According to AAS-6 (Revised) entitled, “Risk Assessment and Internal Control”, the system of internal control may be defined as “the plan of organization and all the methods and procedures adopted by the management of an entity to assist in achieving management’s objective of ensuring, as far as practicable, the orderly and efficient conduct of its business, including adherence to management
policies, the safeguarding of assets, prevention and detection of fraud and error, the accuracy and completeness of the accounting records, and the timely preparation of reliable financial information. The system of internal control extends beyond those matters which relate directly to the functions of the accounting system.
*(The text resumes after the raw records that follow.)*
Computed values

[r2SCAN meta-GGA] CdCl2 [R-3m], 2D sheet, 2-layer: electron affinity = 4.00 eV
[HSE06 hybrid DFT] 3R-WS2 [R3m], 2D sheet, 1-layer-thick film: electron affinity = 3.64 eV
[rSCAN] zinc-blende GaAs (110) surface [F-43m], thickness t = 4.1 Å: electron affinity = 3.78 eV; vs experiment: electron affinity 4.07 eV (single crystal, (110) face, photoelectric threshold minus gap)
[DFT (PBEsol)] GaAlN2 (010) surface [Cm], thickness t = 6.3 Å: electron affinity = 3.62 eV
[DFT (PBEsol)] Sb4Se3Te3 (010) surface [C2/m], thickness t = 4.1 Å: electron affinity = 3.75 eV
[PBE+D3(BJ)] Si3C2Ge [Imm2], (100) surface, 9.7 Å film: electron affinity = 4.69 eV
[HSE06 hybrid DFT] In4AlAs2Sb3 (010) surface [Cm], thickness t = 6.7 Å: electron affinity = 4.40 eV
[revPBE] AuAgI2 (11-20) surface [R3m], thickness t = 4.6 Å: electron affinity = 3.07 eV
[HSE06@PBE] PbSnS2 (010) surface [Amm2], thickness t = 4.1 Å: electron affinity = 3.40 eV
[DFT (PBE)] tetragonal InTe (100) surface, thickness t = 12.9 Å: electron affinity = 4.56 eV
[PBE0@PBE] θ-Al2O3 (110) surface, thickness t = 11.4 Å: electron affinity = 2.43 eV; vs experiment: Al2O3 (phase not stated): electron affinity 1.35 eV
[r2SCAN+D4] 2H-GaS, 2D sheet, 3-layer: electron affinity = 3.90 eV
[PBE+D3(BJ)] GaAlO3 [Pmn21], (100) surface, 9.2 Å film (remark: doubtful: the cells may differ in a second way, such as a distortion that only some of them made, so their differences needn't come from the stated change): electron affinity = 4.30 eV
[DFT (PBEsol)] Al2SiO5 (001) surface [Cmcm], thickness t = 9.1 Å: electron affinity = 2.84 eV
[r2SCAN meta-GGA] wurtzite AlP (10-10) surface [P63mc], thickness t = 13.4 Å: electron affinity = 3.88 eV
[HSE06 hybrid DFT] ScTaO4 (010) surface [P-1], thickness t = 10.2 Å: electron affinity = 1.17 eV
[DFT (PBEsol)] Cr4O4BrCl3, sheet (remark: doubtful): electron affinity = 4.72 eV
[HSE06@PBE] GaAl2P2As (11-20) surface [P3m1], thickness t = 7.8 Å: electron affinity = 4.02 eV
[PBEsol+D3] Si5GeP6, sheet (remark: doubtful: the result may have an error that comes from the set-up or the analysis): electron affinity = 3.91 eV
[PBE0@PBE] rock-salt CaO (110) surface, thickness t = 10.2 Å: electron affinity = 0.96 eV; vs experiment: CaO (Fm-3m): electron affinity 0.8 eV (approximate)
[DFT (PBEsol)] Mg3CdO4 (010) surface [C2/m], thickness t = 7.7 Å: electron affinity = 3.58 eV
[HSE03] MoSSe [P-3m1], 2D sheet, 3-layer (remark: doubtful): electron affinity = 3.80 eV
[PBE0@PBE] Cd2Sn3O8 (100) surface [C2/m], thickness t = 10.6 Å: electron affinity = 3.96 eV
[DFT (PBEsol)] zinc-blende BP [F-43m], (110) surface, 16.1 Å film: electron affinity = 5.19 eV
[DFT (PBE)] Al6P4SbAs [Cm], (010) surface, 11.9 Å film: electron affinity = 4.35 eV
[optB88-vdW] Sb2S3 [R-3m], 2D sheet, 1-layer-thick film: electron affinity = 5.57 eV
[DFT (PBEsol)] MgGeN2 [P3m1], (11-20) surface, 9.6 Å film: electron affinity = 4.01 eV
[PBE+D3] In2AlP2As (010) surface [Cm], thickness t = 8.2 Å: electron affinity = 3.72 eV
[DFT (PBE)] BiSc3Se2Te2S2, sheet (remark: doubtful): electron affinity = 4.95 eV
[vdW-DF-cx] TaPO5 (100) surface [P4/nmm], thickness t = 9.7 Å: electron affinity = 5.00 eV
[HSE06@PBE] rutile ZnF2 (001) surface, thickness t = 7.9 Å: electron affinity = 3.81 eV
[DFT-LDA] SnSi3 (100) surface [P2/m], hydrogen-terminated film, 17.1 Å thick: electron affinity = 4.19 eV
Formula  Case  Method  Remark  Bader charge of the reacting H atom at the transition state [e]  Bader charge of the reacting Al atom at the transition state [e]
non-crystalline SiO2 with 4.1 surface OH groups per square nanometer  reaction O-H* + AlMe2(OiPr) → O-AlMe2* + iPrOH (AlMe2(OiPr) = isopropoxodimethylaluminium) at a full inhibitor layer of (dimethylamino)trimethylsilane (bound by SiMe3(NMe2) + H* → SiC3H9* + C2H7N; 2.8 per nm²), 1.45 nm² supercell  r2SCAN+rVV10  one patch of a glass that a learned potential made; the slab has a lower form  0.63  2.48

Calculated properties

We ran r2SCAN meta-GGA on Bi5Ti2O12 (space group No. 12) and found that its formation energy is -1.9 eV/atom. When chalcopyrite CdSiAs2 (space group I-42d) is calculated with r2SCAN+D4, the formation energy is -0.2 eV/atom. As measured, CdSiAs2 (I-42d) has a formation enthalpy of -74.5 kJ/mol. When SrBeS2 (space group No. 122) is calculated with HSE06 hybrid DFT, the formation energy is -1.6 eV/atom. We ran r2SCAN meta-GGA on PrOs2P2 (space group No. 154) and found that its formation energy is -0.9 eV/atom. When Cd6SnO8 (space group No. 225) is calculated with r2SCAN meta-GGA, the formation energy is -1.4 eV/atom. We ran r2SCAN meta-GGA on Zr5Ge4 (space group No. 193) and found that its formation energy is -0.9 eV/atom. We ran r2SCAN meta-GGA on Hf2TiN2 (space group Immm) and found that its formation energy is -1.5 eV/atom. We ran r2SCAN meta-GGA on skutterudite LaRu4Sb12 and found that its formation energy is -0.4 eV/atom.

Computed values

1. substitutional F at the O site in low-density amorphous InGaZnO$_4$ (ρ = 5.24 g/cm³), at an O site originally bonded to Zn at 1.86 Å, Zn at 1.89 Å, In at 2.05 Å: HISS (remark: a learned potential made the glass; not checked against measurements; one site in one model; includes a lasting rearrangement of the glass) (+/-) charge transition level below the CBM -0.41 eV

First-principles data

With HSE06 on r2SCAN geometries, we obtain for a Ga atom (neighbours O at 1.85, 1.86, 1.86 and 1.93 Å; nearest metal In at 3.05 Å; 2.41 Å from the defect) at an O vacancy (charge +2; the missing O was bonded to 1 In and 2 Ga; nearest metals Ga at 2.1 Å, In at 2.2 Å, Ga at 2.4 Å, Zn at 3.0 Å and Ga at 3.0 Å) in non-crystalline InGaZnO4 formed by cooling at 270 kelvin per picosecond (remark: such values missed their lab check; a learned potential made the glass; includes a lasting rearrangement of the glass) a nuclear quadrupole coupling constant C_Q of ⁷¹Ga of 34.2 MHz and a η_Q of 0.16.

Calculations on Zn₃BeSe₄ (space group I4̄2m, #121) with r2SCAN meta-GGA (remark: without LO-TO splitting) yield a maximum zone-center phonon frequency (no LO-TO splitting) of 467 cm-1.

With r2SCAN meta-GGA, we obtain for Ho3CuGeS7 (space group P63) a C11 of 134 GPa, a C12 of 43.2 GPa, a C13 of 56.0 GPa, a C33 of 64.9 GPa and a C44 of 41.1 GPa.

With r2SCAN+rVV10, we obtain for Sr2ZnAsP (space group Cmc21) (at 300 K) a phononic part of the thermal conductivity for heat flow along the crystallographic a axis of 1.4 W/m-K, a lattice thermal conductivity along the b axis of 0.53 W/m-K and a κ_lat (c axis) of 1.0 W/m-K.

With r2SCAN meta-GGA, we obtain for LiCa₃SbO₆ (space group R3̄c, #167) (remark: without LO-TO splitting) a maximum zone-center phonon frequency (no LO-TO splitting) of 716 cm-1.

The internal audit function constitutes a separate component of internal control with
the objective of determining whether other internal controls are well designed and properly operated.” Objectives of Internal Control : AAS-6 lists the following objectives of internal control in relation to an accounting systems :

  1.  transactions are executed in accordance with managements general or specific authorization;
  2.  all transactions are promptly recorded in the correct amount in the appropriate accounts and in the accounting period in which executed so as to permit preparation of financial information within a framework of recognized accounting policies and practices and relevant statutory requirements, if any, and to maintain accountability for assets;
  3.  assets are safeguarded from unauthorised access, use or disposition; and
  4.  the recorded assets are compared with the existing assets at reasonable intervals and appropriate action is taken with regard to any differences.